Paper ID: 2203.01909

An Adaptive Human Driver Model for Realistic Race Car Simulations

Stefan Löckel, Siwei Ju, Maximilian Schaller, Peter van Vliet, Jan Peters

Engineering a high-performance race car requires a direct consideration of the human driver using real-world tests or Human-Driver-in-the-Loop simulations. Apart from that, offline simulations with human-like race driver models could make this vehicle development process more effective and efficient but are hard to obtain due to various challenges. With this work, we intend to provide a better understanding of race driver behavior and introduce an adaptive human race driver model based on imitation learning.
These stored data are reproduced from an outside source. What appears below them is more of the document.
DFT results

formula & symmetry & system & expt. & method & remark & result \\
\hline
tantalum disulphide & - & two-dimensional (2D) nanosheet, two layers, parallel, S over a hollow & - & DFT (LDA) & - & density of states within about 0.2 eV of the Fermi energy 0.748 states/eV per atom \\
Al2LaBaSi2 & P6/mmm & 2 + 2 superlattice & - & DFT-PBEsol & - & ρ 4.252 g cm⁻³; nearest-neighbor distance averaged over all atoms 2.802 angstrom; lattice constant a 4.351 angstrom; c-axis length 18.41 angstrom; average distance from Si to its 3 nearest neighbors 2.512 angstrom; average distance from Al to its 3 nearest neighbors 2.512 angstrom \\
Al2SbAs & P-4m2 & 1 + 1 superlattice & - & DFT-PBE & - & ΔEf -0.3 eV per atom \\
cadmium dichloride & - & two-dimensional (2D) nanosheet & - & DFT-HSE06 & - & theoretical smallest direct gap 5.121 eV \\
ZnCdSSe & P3m1 & - & - & DFT-PBEsol & - & lattice constant a 4.047 angstrom; c-axis length 6.649 angstrom; ρ 5.085 g cm⁻³; nearest-neighbor distance averaged over all atoms 2.402 angstrom; average distance from Zn to its 4 nearest neighbors 2.430 angstrom \\
ZrHf2CN2 & P3m1 & - & - & DFT-PBE & - & density of states within about 0.4 eV of the Fermi energy 0.267 states/eV per atom \\
GaIn2P2As & Imm2 & - & - & PBE+D2 & doubtful: it includes the strain energy of another functional's geometry & ΔEf -0.1 eV per atom \\
CdSnCs2I6 & P4/m & - & - & DFT-PBE & - & lattice constant a 8.525 angstrom; c-axis length 6.353 angstrom; ρ 4.526 g cm⁻³; nearest-neighbor distance averaged over all atoms 3.243 angstrom; average distance from Cs to its 8 nearest neighbors 4.117 angstrom \\
Al2In2SbAs2P & Pmm2 & 1 + 1 superlattice & - & DFT (LDA) & doubtful: it includes the strain energy of another functional's geometry & ΔEf -0.2 eV per atom \\
cadmium difluoride & - & two-dimensional (2D) nanosheet, two layers, parallel, F over a deeper F & - & DFT-HSE06 & - & electron affinity χ 4.9 eV \\
ZrHfSSeTe2 & P3m1 & 1 + 1 superlattice & - & DFT (LDA) & - & density of states within about 0.4 eV of the Fermi energy 0.252 states/eV per atom \\
Al2LiNaS4 & P3m1 & 1 + 1 superlattice & - & SevenNet-l3i5 (machine-learned potential) & - & c44 9.84 GPa \\
indium(II) telluride & - & two-dimensional (2D) nanosheet, two layers, turned 180°, Te over Te & - & PBE+D3(BJ) & - & IP 5.2 eV \\
WMnSi2 & Amm2 & - & - & DFT-PBE & doubtful: it includes the strain energy of another functional's geometry & ΔEf 0.0 eV per atom \\
platinic oxide & - & two-dimensional (2D) nanosheet, two layers, turned 180°, O over a deeper O & - & SevenNet-0+D3(BJ) (machine-learned potential) & - & adhesion energy between the two layers 0.360 J/m² \\
ZnCdHg2S2Te2 & P3m1 & 2 + 2 superlattice & - & DFT (LDA) & - & ΔEf -0.3 eV per atom \\
TiZrSi2N4O2 & P1 & 1 + 1 superlattice & - & DFT-r2SCAN & - & electron effective mass m* 2.62 m_0 \\
wurtzite aluminium antimonide & P63mc & - & AlSb (F-43m): volume 28.86 Å³/atom (diffraction) & PET-OMat-S (machine-learned potential) & - & average volume per atom 30 Å³/atom \\
L10 PtPd & P4/mmm & 1 + 1 superlattice & - & revPBE & - & average volume per atom 16 Å³/atom \\
BiAg2Ba2As & P-6m2 & 1 + 1 superlattice & - & DFT-PBEsol & - & bulk elastic modulus 45 GPa \\
Ti2TaNbCu4 & P4/mmm & - & - & rSCAN & doubtful: it includes the strain energy of another functional's geometry & ΔEf 0.1 eV per atom \\
Ta2TiHfN4 & P2/m & - & - & RPBE & doubtful: it includes the strain energy of another functional's geometry & ΔEf -1.1 eV per atom \\
tungsten(IV) sulfide & - & two-dimensional (2D) nanosheet & - & MACE-MPA-0+D3(BJ) (machine-learned potential) & - & ΔEf -0.9 eV per atom \\
Cd3ZnS2TeSe & Pm & 1 + 1 superlattice & - & DFT-PBE & - & ρ 5.032 g cm⁻³; nearest-neighbor distance averaged over all atoms 2.549 angstrom; lattice constant a 7.077 angstrom; b lattice parameter 4.260 angstrom; c-axis length 7.369 angstrom; lattice parameter β (conventional cell) 90.02 degrees \\
Hf2GeSiO8 & I-4 & - & - & MACE-MPA-0 (machine-learned potential) & - & bulk elastic modulus 223 GPa \\
Fe2CoNiB4 & Pmm2 & 1 + 1 superlattice & - & PET-OMat-S (machine-learned potential) & - & bulk elastic modulus 270 GPa \\
GaTi2C MAX phase & P63/mmc & - & - & RPBE & doubtful: it includes the strain energy of another functional's geometry & ΔEf -0.8 eV per atom \\
SrBaCl4 & Pmmn & 2 + 2 superlattice & - & DFT (LDA) & doubtful: it includes the strain energy of another functional's geometry & ΔEf -2.7 eV per atom \\
In3NAs2 & Imm2 & - & - & PBE+D3 & - & average volume per atom 24 Å³/atom \\
NiPdCo & P3m1 & - & - & DFT (LDA) & - & total magnetic moment per atom 0.9 Bohr magnetons per atom \\
BaSrCa2N2Cl2 & R3m & 2 + 2 superlattice & - & B3LYP & - & theoretical E_gap 2.6 eV \\
hexagonal trinickel nitride & - & - & - & DFT-PBEsol & - & average volume per atom 10 Å³/atom \\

Using existing findings and an interview with a professional race engineer, we identify fundamental adaptation mechanisms and how drivers learn to optimize lap time on a new track. Subsequently, we use these insights to develop generalization and adaptation techniques for a recently presented probabilistic driver modeling approach and evaluate it using data from professional race drivers and a state-of-the-art race car simulator. We show that our framework can create realistic driving line distributions on unseen race tracks with almost human-like performance. Moreover, our driver model optimizes its driving lap by lap, correcting driving errors from previous laps while achieving faster lap times. This work contributes to a better understanding and modeling of the human driver, aiming to expedite simulation methods in the modern vehicle development process and potentially supporting automated driving and racing technologies.